0251 GMT February 21, 2018
"How bad is it in Yemen? 17 million people live on the edge of starvation,” the Kentucky Republican said on Capitol Hill on Tuesday.
“What are people saying about it?” Paul asked. “They say that the humanitarian crisis in Yemen may be worse than Syria. Let me repeat that because nobody in America is listening to this. Everybody is paying attention to some silly show trials, silly stuff going on in committees. Nobody is talking about this at all.”
“They say it is worse than Syria. Millions of people have fled Syria, hundreds of thousands have died, and people are now predicting Yemen may be worse,” he added.
During his first trip to Saudi Arabia last month, Trump signed a $110 billion arms deal with the Saudis, with options to sell up to $350 billion over 10 years.
Facilitated by Trump’s son-in-law and adviser Jared Kushner, the massive package includes American missiles, bombs, armored personnel carriers, Littoral Combat Ships, terminal high altitude area defense (THAAD) missile systems and munitions.
The deal angered a number of lawmakers on Capitol Hill, including Sen.
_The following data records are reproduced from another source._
Task: estimate the GGA-PBE result for orthorhombic BiPb2TaO6 (space group Amm2).
Answer: density 8.281 g/cm³, mean distance to the nearest neighbour 2.072 Å, lattice constant a 8.084 Å, lattice constant b 6.390 Å, lattice constant c 6.989 Å and mean distance from the Bi site to its 6 nearest neighbours 2.394 Å

Task: estimate the GGA-PBE result for LaYGa2O6 (space group P4/mmm).
Answer: density 6.602 g/cm³, mean distance to the nearest neighbour 2.089 Å, lattice constant a 3.877 Å, lattice constant c 7.750 Å and mean distance from the Ga site to its 6 nearest neighbours 1.938 Å

Task: estimate the GGA-PBEsol result for monoclinic ZrSiO4 (space group P21/c).
Answer: density 5.051 g/cm³, mean distance to the nearest neighbour 1.825 Å, lattice constant a 5.310 Å, lattice constant b 4.573 Å, lattice constant c 5.274 Å and β of the conventional cell 109.8 °
In experiments on ZrSiO4 (phase not stated), the density is 4.7 g/cm³.

Task: estimate the GGA-PBE result for rhombohedral InGa2AlO6 (space group R3) (ordered, space group R3, 46% unlike pairs).
Answer: density 5.944 g/cm³, mean distance to the nearest neighbour 1.962 Å, lattice constant a 5.149 Å and lattice constant c 27.54 Å

Q: What does GGA-PBE give for trigonal TaNbC2 (space group P3m1)?
A: The density is 10.99 g/cm³, the mean distance to the nearest neighbour is 2.233 Å, the lattice constant a is 3.169 Å, the lattice constant c is 15.52 Å and the mean distance from the C site to its 6 nearest neighbours is 2.241 Å.

Q: What does DFT-LDA give for cubic SnTe2 (space group Fd-3m) ((001) biaxial strain, ε = +1.5%)?
A: The density is 6.926 g/cm³, the mean distance to the nearest neighbour is 2.952 Å, the shortest distance from Te to its first shell of neighbours is 2.952 Å, the longest distance from Te to its first shell of neighbours is 2.963 Å and the strain normal to the (001) plane is -1.921 %.

Q: What does r2SCAN meta-GGA give for perovskite RbMnF3 (space group Pm-3m) (+2.4% biaxial strain in the (001) plane)?
A: The density is 4.211 g/cm³, the mean distance to the nearest neighbour is 2.297 Å, the shortest distance from Rb to its first shell of neighbours is 3.000 Å, the longest distance from Rb to its first shell of neighbours is 3.060 Å and the strain normal to the (001) plane is -1.598 %.
As measured, unstrained RbMnF3 (Pm-3m) has a density of 4.298 g/cm³ (single crystal, 298 K, X-ray lattice constant).

Q: What does GGA-PBE give for Ca2ZrTiO6 (space group Pmm2)?
A: The density is 3.806 g/cm³, the mean distance to the nearest neighbour is 2.007 Å, the lattice constant a is 3.908 Å, the lattice constant b is 7.769 Å, the lattice constant c is 4.531 Å and the mean distance from the Ca site to its 12 nearest neighbours is 2.860 Å.

Task: estimate the GGA-PBEsol result for orthorhombic Y2InN3 (space group Immm).
Answer: density 6.728 g/cm³, mean distance to the nearest neighbour 2.385 Å, lattice constant a 3.405 Å, lattice constant b 4.830 Å, lattice constant c 10.05 Å and mean distance from the Y site to its 6 nearest neighbours 2.394 Å

Q: What does rVV10 give for trigonal AlBCSe (space group P3m1)?
A: The density is 4.184 g/cm³, the mean distance to the nearest neighbour is 2.091 Å, the lattice constant a is 2.878 Å, the lattice constant c is 7.126 Å and the mean distance from the Se site to its 3 nearest neighbours is 2.651 Å.

Task: estimate the GGA-PBEsol result for hexagonal HfAl (space group P-6m2).
Answer: density 8.980 g/cm³, mean distance to the nearest neighbour 2.979 Å, lattice constant a 3.012 Å, lattice constant c 4.837 Å and mean distance from the Al site to its 12 nearest neighbours 2.995 Å
In the lab, HfAl (Cmcm) shows a density of 9.042 g/cm³ (X-ray).

Q: What does GGA-PBEsol give for cubic Rh4Ti3Al (space group Im-3m)?
A: The density is 8.486 g/cm³, the mean distance to the nearest neighbour is 2.645 Å, the lattice constant a is 6.108 Å and the mean distance from the Rh site to its 8 nearest neighbours is 2.645 Å.

Q: What does GGA-PBE give for tetragonal Pb2BiNbO6 (space group P4/mmm)?
A: The density is 8.642 g/cm³, the mean distance to the nearest neighbour is 2.251 Å, the lattice constant a is 4.280 Å, the lattice constant c is 8.520 Å and the mean distance from the Pb site to its 12 nearest neighbours is 3.024 Å.

Q: What does GGA-PBEsol give for chalcopyrite AgGaS2?
A: The density is 4.788 g/cm³, the mean distance to the nearest neighbour is 2.342 Å, the lattice constant a is 5.652 Å, the lattice constant c is 10.50 Å and the mean distance from the S site to its 4 nearest neighbours is 2.395 Å.
In the lab, it shows a density of 4.72 g/cm³ (chalcopyrite, X-ray) and a = 5.755, c = 10.28 Å (chalcopyrite, 298 K).

Task: estimate the GGA-PBE result for Cr2Mn2C (space group P4/mmm).
Answer: density 7.132 g/cm³, mean distance to the nearest neighbour 2.023 Å, lattice constant a 3.722 Å, lattice constant c 3.797 Å and mean distance from the Mn site to its 2 nearest neighbours 1.861 Å

Task: estimate the GGA-PBEsol result for trigonal Hg6S5Se (space group P-3m1).
Answer: density 9.598 g/cm³, mean distance to the nearest neighbour 2.736 Å, lattice constant a 3.884 Å, lattice constant c 19.10 Å and mean distance from the Hg site to its 6 nearest neighbours 2.751 Å

Task: estimate the GGA-PBEsol result for hexagonal Ni2Ge (space group P63/mmc).
Answer: density 9.204 g/cm³, mean distance to the nearest neighbour 2.365 Å, lattice constant a 3.975 Å, lattice constant c 5.010 Å and mean distance from the Ni site to its first shell of neighbours 2.559 Å
Experimentally, it has a = 3.934, c = 5.056 Å (B8_1).

Q: What does GGA-PBEsol give for Ir4SiGe (space group P-6m2)?
A: The density is 17.31 g/cm³, the mean distance to the nearest neighbour is 2.511 Å, the lattice constant a is 4.196 Å, the lattice constant c is 5.470 Å and the mean distance from the Ir site to its first shell of neighbours is 2.713 Å.

Task: estimate the GGA-PBEsol result for orthorhombic CdZnH2F2 (space group Cmmm).
Answer: density 5.240 g/cm³, mean distance to the nearest neighbour 1.890 Å, lattice constant a 5.982 Å, lattice constant b 7.300 Å, lattice constant c 3.161 Å and mean distance from the Cd site to its 6 nearest neighbours 2.167 Å

Task: estimate the r2SCAN meta-GGA result for pyrochlore La2Ti2O7 (space group Fd-3m) (+1% biaxial strain in the (001) plane).
Answer: density 5.621 g/cm³, mean distance to the nearest neighbour 2.071 Å, shortest distance from La to its first shell of neighbours 2.267 Å, longest distance from La to its first shell of neighbours 2.267 Å and strain normal to the (001) plane -0.859 %
Measurements on unstrained La2Ti2O7 (monoclinic layered perovskite, P21) find a density of 5.78 g/cm³ (theoretical density from unit cell).

Q: What does PBE+D3(BJ) give for monoclinic TaZrS4 (space group P2/m)?
A: The density is 5.581 g/cm³, the mean distance to the nearest neighbour is 2.484 Å, the lattice constant a is 5.731 Å, the lattice constant b is 3.453 Å, the lattice constant c is 6.020 Å and the β of the conventional cell is 90.23 °.

Task: estimate the GGA-PBE result for cubic Hg2Bi (space group Fd-3m).
Answer: density 12.36 g/cm³, mean distance to the nearest neighbour 3.248 Å, lattice constant a 8.688 Å and mean distance from the Hg site to its 6 nearest neighbours 3.071 Å

Task: estimate the GGA-PBEsol result for RbCdSb (space group P4/nmm).
Answer: density 5.337 g/cm³, mean distance to the nearest neighbour 3.180 Å, lattice constant a 4.836 Å, lattice constant c 8.505 Å and mean distance from the Rb site to its 9 nearest neighbours 3.727 Å
Measurements on RbCdSb (P4/nmm) find a = 4.823 Å (single crystal, 100 K, single-crystal X-ray diffraction).

Task: estimate the GGA-PBE result for AlB2-type ZrB2.
Answer: density 6.099 g/cm³, mean distance to the nearest neighbour 2.067 Å, lattice constant a 3.168 Å, lattice constant c 3.535 Å and mean distance from the Zr site to its 12 nearest neighbours 2.543 Å
Experimentally, ZrB2 (P6/mmm) has a density of 6.1 g/cm³ (pore-free) and a = 3.17, c = 3.532 Å (polycrystal, X-ray diffraction).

Paul who is pushing for a measure to block at least parts of the package.
Democratic leaders in the Senate are throwing their weight behind Paul’s effort to block, among other items, the sale of $510 million of precision-guided munitions to the Saudi regime.
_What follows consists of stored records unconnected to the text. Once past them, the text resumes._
First-principles data

- vanadium on W's site in free-standing monolayer WS2 (2H) under 2% biaxial compression: r²SCAN+rVV10 (remark: such values missed their lab check) transition level above valence band (0/-1) 0.55 eV, transition level below conduction band (0/-1) 1.56 eV, transition level relative to the vacuum level (0/-1) -5.31 eV
- B-Nb2O5 in C2/c, Mo on Nb's site: HSE (remark: less sure for a partly filled d or f shell; a charge may not be stable; the host's gap is unsure) transition level above valence band (0/-1) 3.48 eV, transition level below conduction band (0/-1) 0.69 eV, transition level above valence band (-1/-2) 3.49 eV, transition level below conduction band (-1/-2) 0.68 eV, transition level above valence band (-2/-3) 4.15 eV, transition level below conduction band (-2/-3) 0.02 eV
- α-silicon nitride, Hf_Si, Wyckoff position 6c, coordinated by 4 N at an average distance of 1.74 Å: r²SCAN with HSE06 band edges (remark: spin-orbit coupling matters here, and is left out; less sure for a partly filled d or f shell; an unsure finite-size correction; the carriers may be the host's own; a charge may not be stable; the host's gap may be too narrow) transition level above valence band (-2/-3) 5.68 eV, transition level below conduction band (-2/-3) 0.45 eV, transition level above valence band (-3/-4) 5.83 eV, transition level below conduction band (-3/-4) 0.30 eV
- interstitial Mo solute atom in hydrogen-containing amorphous silicon nitride (SiN:H, 20% H), averaged over cells with only the lowest-energy site of each counted: r²SCAN (remark: not checked against measurements; the glass is a bond-switching model) transition level above valence band (+1/0) 2.11 eV
- S_Ge substitutional impurity in free-standing monolayer GeS with a puckered honeycomb lattice: HSE (remark: the same atoms are lower as another defect; a charge is only barely stable; such values missed their lab check) transition level above valence band (+1/0) 0.13 eV, transition level below conduction band (+1/0) 2.33 eV, transition level relative to the vacuum level (+1/0) -5.46 eV
- single N-for-O substitution in an amorphous oxide with cation composition In:Ga:Zn = 3:1:2, host O site with Ga/Zn/Zn/In neighbours originally at 1.85/2.02/2.05/2.11 Å: r²SCAN (remark: a learned potential made the glass; not checked against measurements, and a related check on crystals missed; one site in one model; includes a lasting rearrangement of the glass) transition level above valence band (+1/-1) 0.82 eV
- diamond cubic Si in Fd-3m, interstitial vanadium (V, which isn't a vacancy), net spin 4 μB at charge +1 and 5 μB at charge 0: DD-r²SCAN (remark: the spin is unsure; this level is far from its measurements) transition level above valence band (+1/0) 0.86 eV, transition level below conduction band (+1/0) 0.29 eV
- β-gallium oxide in No. 12, nearest-neighbor H_i–V_O pair, on O bonded to 4 Ga at 2.01 Å on average, magnetization 0 μB per cell at charge +3 and 1 μB per cell at charge +2, not the lowest-energy form at charge +2: HISS (remark: one charge is never the lowest (negative U); the pair isn't bound at some charges; this method missed its lab check) transition level above valence band (+3/+2) 4.38 eV, transition level below conduction band (+3/+2) 1.01 eV
- S-site Ni in free-standing 2H-MoS2 single layer: HSE (remark: such values missed their lab check) transition level above valence band (+1/0) 0.51 eV, transition level below conduction band (+1/0) 1.71 eV, transition level relative to the vacuum level (+1/0) -5.86 eV, transition level above valence band (0/-1) 1.95 eV, transition level below conduction band (0/-1) 0.27 eV, transition level relative to the vacuum level (0/-1) -4.43 eV
- HfSiO4 in I41/amd, Zn on Hf's site, in its lowest form at each charge: HSE (remark: not checked against measurements) transition level above valence band (0/-2) 1.21 eV, pressure coefficient of the transition level's height above the valence band (0/-2) -1 meV/GPa, pressure coefficient of the transition level's depth below the conduction band (0/-2) 26 meV/GPa
- N on O's site in amorphous InGaZnO4, at an O site originally bonded to Zn at 1.91 Å, In at 2.16 Å, In at 2.16 Å, In at 2.29 Å: HSE (remark: a learned potential made the glass; not checked against measurements, and a related check on crystals missed; one site in one model) transition level above valence band (+1/-1) 1.30 eV
- hexagonal boron nitride, P_N: r²SCAN+rVV10 with HSE06 band edges + a polaron self-interaction correction (remark: may be too deep; the host's gap may be too narrow) transition level above valence band (+1/0) 0.70 eV, transition level below conduction band (+1/0) 4.81 eV
- MgO in Fm-3m, B on Mg's site next to N on O's site, in its lowest form at each charge: r²SCAN (remark: not checked against measurements) transition level above valence band (0/-2) 5.38 eV, pressure coefficient of the transition level's height above the valence band (0/-2) 39 meV/GPa, pressure coefficient of the transition level's depth below the conduction band (0/-2) 22 meV/GPa
- neighbouring pair of S vacancies in one S sublayer of free-standing monolayer 1T-ZrS2: r²SCAN+rVV10 (remark: a shallow level, mostly set by the cell's size; depends on the cell's size; such values missed their lab check) transition level above valence band (+1/0) 1.33 eV, transition level below conduction band (+1/0) 0.21 eV, transition level relative to the vacuum level (+1/0) -5.47 eV
- alpha-quartz SiO2 in P3221, Ir on Si's site, net spin 2 μB at charge -1 and 1 μB at charge -2: HSE transition level above valence band (-1/-2) 6.45 eV, transition level below conduction band (-1/-2) 1.37 eV
- cubic diamond (carbon), C_i, energetically preferred configuration in each charge state: HSE (remark: the spin is unsure) transition level above valence band (+1/0) 1.09 eV, pressure coefficient of the transition level's height above the valence band (+1/0) 1 meV/GPa, pressure coefficient of the transition level's depth below the conduction band (+1/0) 4 meV/GPa
- wurtzite gallium nitride in No. 186, nearest-neighbor H_i–Sc_Ga pair, M_tot = 1 μ_B at q = 0, M_tot = 0 μ_B at q = -1: HSE (remark: one charge is never the lowest (negative U); the pair isn't bound at some charges) transition level above valence band (0/-1) 1.59 eV, transition level below conduction band (0/-1) 1.62 eV
- 4H-SiC in P63mc, Ru on Si's site, on the 2b site with 4 C neighbours at a mean 1.89 Å: G0W0 from r²SCAN + r²SCAN relaxation energies (remark: less sure for a partly filled d or f shell; the host's gap may be too narrow; not converged with the cell's size; not checked against measurements) transition level above valence band (+1/0) 0.97 eV, transition level above valence band (0/-1) 2.87 eV
- rhombohedral Sb2Te3 in R-3m, interstitial Al: HSE (remark: an unsure finite-size correction; a lower state may be missing; spin-orbit coupling matters here, and is left out; a charge may not be stable; this method missed its lab check) transition level above valence band (+3/+1) 0.09 eV, transition level below conduction band (+3/+1) 0.34 eV
- Mg atom inserted into amorphous GeO2, averaged over cells with only the lowest-energy site of each counted: HSE06 on r²SCAN geometries (remark: not checked against measurements; a learned potential made the glass; a charge between them is left out, as it didn't stay on the guest) transition level above valence band (+2/0) 3.19 eV
- wurtzite aluminum nitride in No. 186, nearest-neighbor N_i–H_i pair, energetically preferred configuration in each charge state: HSE (remark: not checked against measurements) transition level above valence band (+1/0) 1.89 eV, pressure coefficient of the transition level's height above the valence band (+1/0) -7 meV/GPa, pressure coefficient of the transition level's depth below the conduction band (+1/0) 50 meV/GPa
- ceria (CeO2) in No. 225, Y_Ce: DD-RSH-CAM (remark: r2SCAN misplaces the host's 4f levels; this method missed its lab check) transition level above valence band (+3/+2) 0.86 eV, transition level below conduction band (+3/+2) 4.27 eV, transition level above valence band (+2/+1) 1.52 eV, transition level below conduction band (+2/+1) 3.62 eV, transition level above valence band (+1/-1) 1.57 eV, transition level below conduction band (+1/-1) 3.57 eV
- ferroelectric LiTaO3 in R3c, Hf on Li's site: HSE (remark: spin-orbit coupling matters here, and is left out; less sure for a partly filled d or f shell; the host's gap is unsure) transition level above valence band (+3/+2) 5.17 eV, transition level below conduction band (+3/+2) 0.32 eV
- P adsorbed on free-standing single-layer 2H-MoSe2: HSE (remark: the same atoms are lower as another defect; such values missed their lab check) transition level above valence band (+1/0) 0.39 eV, transition level below conduction band (+1/0) 1.59 eV, transition level relative to the vacuum level (+1/0) -5.33 eV, transition level above valence band (0/-1) 1.72 eV, transition level below conduction band (0/-1) 0.26 eV, transition level relative to the vacuum level (0/-1) -4.00 eV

Senate Minority Leader Chuck Schumer announced that he was supporting the resolution that Paul has introduced along with Democratic Senators Chris Murphy and Al Franken.
"I will support Senator Murphy's resolution of disapproval," Schumer said in a statement.
"The human rights and humanitarian concerns have been well documented and are important: of equal concern to me is that the Saudi government continues to aid and abet terrorism via its relationship with Wahhabism and the funding of schools that spread extremist propaganda throughout the world," he added.
Senators backing the measure argue that the weapons sale would make Washington complicit in the Saudi war crimes in Yemen. The bill seeks to make future arms sales contingent on reining in the Saudi military aggression in Yemen.
The military assault has claimed the lives of more than 12,000 people, most of them civilians. The US has provided intelligence and logistical support to the Saudis.
“Think about that. It is astounding what is going on there, and it is being done without your permission, but with your weapons,” Sen. Paul said.
“So today I will force a vote with Senator Murphy's help, who has been a prime mover in this, to tell you the truth, and done a great job in bringing people together,” he added. “
“But we will force this vote for these children in Yemen, because we have a chance today to stop the carnage,” the senator said. “We have a chance to tell Saudi Arabia we've had enough.”
Paul also raised questions over the US foreign assistance to Saudi Arabia, which he called the chief exporter of extremist ideology and “the number one exporter of 'Let's hate America.”
Besides the ongoing Saudi atrocities in Yemen, Paul also pointed to the kingdom’s violations of human rights within its borders.
“I don't think we should sell them to Saudi Arabia, if they punish people for protest, if they punish people for speaking out by beheading them and crucifying them. I am not for selling them a rifle, much less precision-guided missiles," he said.
Rights groups have expressed dismay over Saudi Arabia's dismal rights record, its treatment of the kingdom’s minority Shia population and its military support for Bahrain's crackdown on dissent.